▶ [EXERCISE DIRECTIONS]: Copy every record below exactly.

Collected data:
════════════════════
First-principles data

TiAg₂Cs₂Te₄ (space group P4₂/mcm, #132) by GGA-PBEsol (remark: without LO-TO splitting) => highest phonon wavenumber at q = 0 (without LO–TO splitting) 281 cm⁻¹
MoW₂Si₆ (space group C222, #21), -1% equibiaxial strain in (001) by GGA-PBEsol (remark: without LO-TO splitting) => highest phonon wavenumber at q = 0 (without LO–TO splitting) 426 cm⁻¹
ordered AlAs₀.₅Sb₀.₅ (space group P3m1, #156) by GGA-PBE (remark: without LO-TO splitting) => highest phonon wavenumber at q = 0 (without LO–TO splitting) 344 cm⁻¹
ordered Ba₀.₅Sr₀.₅HfO₃ (space group Fm3̄m, #225) by GGA-PBEsol (remark: without LO-TO splitting) => highest phonon wavenumber at q = 0 (without LO–TO splitting) 838 cm⁻¹
marcasite-type ruthenium diarsenide by r²SCAN (remark: without LO-TO splitting) => highest phonon wavenumber at q = 0 (without LO–TO splitting) 303 cm⁻¹
InBPSb (space group R3m, #160) by r²SCAN (remark: without LO-TO splitting) => highest phonon wavenumber at q = 0 (without LO–TO splitting) 681 cm⁻¹
zinc-blende carborundum, +2% equibiaxial strain in (001) by GGA-PBEsol (remark: without LO-TO splitting) => highest phonon wavenumber at q = 0 (without LO–TO splitting) 768 cm⁻¹; vs observed: unstrained SiC (3C (zinc blende), F-43m): highest zone-centre phonon = 797.5 cm⁻¹ (292 K, FTIR reflectance)
MoTiSi₂ (space group Pmmm, #47) by GGA-PBE (remark: without LO-TO splitting) => highest phonon wavenumber at q = 0 (without LO–TO splitting) 421 cm⁻¹
Hg₂La (space group P6/mmm, #191), keeping the LaGa₂ lattice by PET-OMat-S (machine-learned potential) (remark: without LO-TO splitting) => highest phonon wavenumber at q = 0 (without LO–TO splitting) 240 cm⁻¹
ordered WS₁.₇₅Se₀.₂₅ (space group P3m1, #156), +2.4% equibiaxial strain in (0001) by PBE+D3(BJ) (remark: without LO-TO splitting) => highest phonon wavenumber at q = 0 (without LO–TO splitting) 423 cm⁻¹
FeSi-type ruthenium monosilicide, pressurized to 3 GPa by GGA-PBE (remark: without LO-TO splitting) => highest phonon wavenumber at q = 0 (without LO–TO splitting) 440 cm⁻¹
RbCd2AsSe (space group I-4m2) by GGA-PBE (remark: without LO-TO splitting) => highest phonon wavenumber at q = 0 (without LO–TO splitting) 184 cm⁻¹
wurtzite ZnO (space group P63mc), +2.4% uniaxial strain along [0001], other dimensions held by Tersoff (force field) (remark: without LO-TO splitting) => highest phonon wavenumber at q = 0 (without LO–TO splitting) 642 cm⁻¹; vs observed: unstrained ZnO (P63mc): highest zone-centre phonon = 551.7 cm⁻¹ (single crystal, 10 K, inelastic neutron scattering)
zinc silicon nitride (ZnSiN₂) (space group R3m, #160) by PET-MAD-S 1.6 (machine-learned potential) (remark: without LO-TO splitting) => highest phonon wavenumber at q = 0 (without LO–TO splitting) 1014 cm⁻¹
cadmium monosulfide (CdS) (space group P6₃mc, #186), keeping the CdSe lattice by GGA-PBEsol (remark: without LO-TO splitting) => highest phonon wavenumber at q = 0 (without LO–TO splitting) 244 cm⁻¹; vs observed: CdS (F-43m): highest zone-centre phonon = 246 cm⁻¹ (film, 4.1 nm, 100 K, in situ resonant Raman)
Sn3SiO8 (space group R-3), +1.6% biaxial strain in the (0001) plane by GGA-PBEsol (remark: without LO-TO splitting) => highest phonon wavenumber at q = 0 (without LO–TO splitting) 692 cm⁻¹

Calculated properties

According to PBEsol, a 2D slab of CdBr2 has an electron affinity of 3.89 eV. At the GFN1-xTB (tight binding) level, SnSi4C5 in R3m (+1.5% shear strain between [1-100] and [0001]) shows a mean electron effective mass of 0.67 electron masses. According to PBE, trigonal InGaN2 in P3m1 (lattice parameters set to InAlN2 values) has a mean distance to the nearest neighbour of 1.987 Å and a mean distance from the Ga site to its 4 nearest neighbours of 1.990 Å. According to PBE, Ta2NbSi6 in C222 (+1.6% biaxial strain in the (001) plane) has a volume of 15.1 Å³ per atom.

Computed values

Formula; Case; Functional; Remark; Result
free-standing HfO2 slab (parent phase: monoclinic P21/c, orientation: (011), cation layers: 8); 2 N substituted for 3 O, 1× per 37 Å² surface cell on each side; r2SCAN+rVV10; "the same calculation in HSE06 missed its lab check; the k-mesh can miss a band edge"; ionisation energy from the bulk band edge (mean of both faces) 5.96 eV
free-standing ZrO2 slab (parent phase: monoclinic P21/c, orientation: (001), cation layers: 6); clean surface, 2×1 supercell; HSE06 on r2SCAN+rVV10 geometries; "not checked against measurements; the k-mesh can miss a band edge"; "ionization energy averaged over both surfaces 8.86 eV; mean electron affinity of the two faces 3.49 eV; calculated E_gap (counting any surface states) 5.37 eV"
════════════════════
▶ [EXPECTED ANSWER]:
First-principles data

TiAg₂Cs₂Te₄ (space group P4₂/mcm, #132) by GGA-PBEsol (remark: without LO-TO splitting) => highest phonon wavenumber at q = 0 (without LO–TO splitting) 281 cm⁻¹
MoW₂Si₆ (space group C222, #21), -1% equibiaxial strain in (001) by GGA-PBEsol (remark: without LO-TO splitting) => highest phonon wavenumber at q = 0 (without LO–TO splitting) 426 cm⁻¹
ordered AlAs₀.₅Sb₀.₅ (space group P3m1, #156) by GGA-PBE (remark: without LO-TO splitting) => highest phonon wavenumber at q = 0 (without LO–TO splitting) 344 cm⁻¹
ordered Ba₀.₅Sr₀.₅HfO₃ (space group Fm3̄m, #225) by GGA-PBEsol (remark: without LO-TO splitting) => highest phonon wavenumber at q = 0 (without LO–TO splitting) 838 cm⁻¹
marcasite-type ruthenium diarsenide by r²SCAN (remark: without LO-TO splitting) => highest phonon wavenumber at q = 0 (without LO–TO splitting) 303 cm⁻¹
InBPSb (space group R3m, #160) by r²SCAN (remark: without LO-TO splitting) => highest phonon wavenumber at q = 0 (without LO–TO splitting) 681 cm⁻¹
zinc-blende carborundum, +2% equibiaxial strain in (001) by GGA-PBEsol (remark: without LO-TO splitting) => highest phonon wavenumber at q = 0 (without LO–TO splitting) 768 cm⁻¹; vs observed: unstrained SiC (3C (zinc blende), F-43m): highest zone-centre phonon = 797.5 cm⁻¹ (292 K, FTIR reflectance)
MoTiSi₂ (space group Pmmm, #47) by GGA-PBE (remark: without LO-TO splitting) => highest phonon wavenumber at q = 0 (without LO–TO splitting) 421 cm⁻¹
Hg₂La (space group P6/mmm, #191), keeping the LaGa₂ lattice by PET-OMat-S (machine-learned potential) (remark: without LO-TO splitting) => highest phonon wavenumber at q = 0 (without LO–TO splitting) 240 cm⁻¹
ordered WS₁.₇₅Se₀.₂₅ (space group P3m1, #156), +2.4% equibiaxial strain in (0001) by PBE+D3(BJ) (remark: without LO-TO splitting) => highest phonon wavenumber at q = 0 (without LO–TO splitting) 423 cm⁻¹
FeSi-type ruthenium monosilicide, pressurized to 3 GPa by GGA-PBE (remark: without LO-TO splitting) => highest phonon wavenumber at q = 0 (without LO–TO splitting) 440 cm⁻¹
RbCd2AsSe (space group I-4m2) by GGA-PBE (remark: without LO-TO splitting) => highest phonon wavenumber at q = 0 (without LO–TO splitting) 184 cm⁻¹
wurtzite ZnO (space group P63mc), +2.4% uniaxial strain along [0001], other dimensions held by Tersoff (force field) (remark: without LO-TO splitting) => highest phonon wavenumber at q = 0 (without LO–TO splitting) 642 cm⁻¹; vs observed: unstrained ZnO (P63mc): highest zone-centre phonon = 551.7 cm⁻¹ (single crystal, 10 K, inelastic neutron scattering)
zinc silicon nitride (ZnSiN₂) (space group R3m, #160) by PET-MAD-S 1.6 (machine-learned potential) (remark: without LO-TO splitting) => highest phonon wavenumber at q = 0 (without LO–TO splitting) 1014 cm⁻¹
cadmium monosulfide (CdS) (space group P6₃mc, #186), keeping the CdSe lattice by GGA-PBEsol (remark: without LO-TO splitting) => highest phonon wavenumber at q = 0 (without LO–TO splitting) 244 cm⁻¹; vs observed: CdS (F-43m): highest zone-centre phonon = 246 cm⁻¹ (film, 4.1 nm, 100 K, in situ resonant Raman)
Sn3SiO8 (space group R-3), +1.6% biaxial strain in the (0001) plane by GGA-PBEsol (remark: without LO-TO splitting) => highest phonon wavenumber at q = 0 (without LO–TO splitting) 692 cm⁻¹

Calculated properties

According to PBEsol, a 2D slab of CdBr2 has an electron affinity of 3.89 eV. At the GFN1-xTB (tight binding) level, SnSi4C5 in R3m (+1.5% shear strain between [1-100] and [0001]) shows a mean electron effective mass of 0.67 electron masses. According to PBE, trigonal InGaN2 in P3m1 (lattice parameters set to InAlN2 values) has a mean distance to the nearest neighbour of 1.987 Å and a mean distance from the Ga site to its 4 nearest neighbours of 1.990 Å. According to PBE, Ta2NbSi6 in C222 (+1.6% biaxial strain in the (001) plane) has a volume of 15.1 Å³ per atom.

Computed values

Formula; Case; Functional; Remark; Result
free-standing HfO2 slab (parent phase: monoclinic P21/c, orientation: (011), cation layers: 8); 2 N substituted for 3 O, 1× per 37 Å² surface cell on each side; r2SCAN+rVV10; "the same calculation in HSE06 missed its lab check; the k-mesh can miss a band edge"; ionisation energy from the bulk band edge (mean of both faces) 5.96 eV
free-standing ZrO2 slab (parent phase: monoclinic P21/c, orientation: (001), cation layers: 6); clean surface, 2×1 supercell; HSE06 on r2SCAN+rVV10 geometries; "not checked against measurements; the k-mesh can miss a band edge"; "ionization energy averaged over both surfaces 8.86 eV; mean electron affinity of the two faces 3.49 eV; calculated E_gap (counting any surface states) 5.37 eV"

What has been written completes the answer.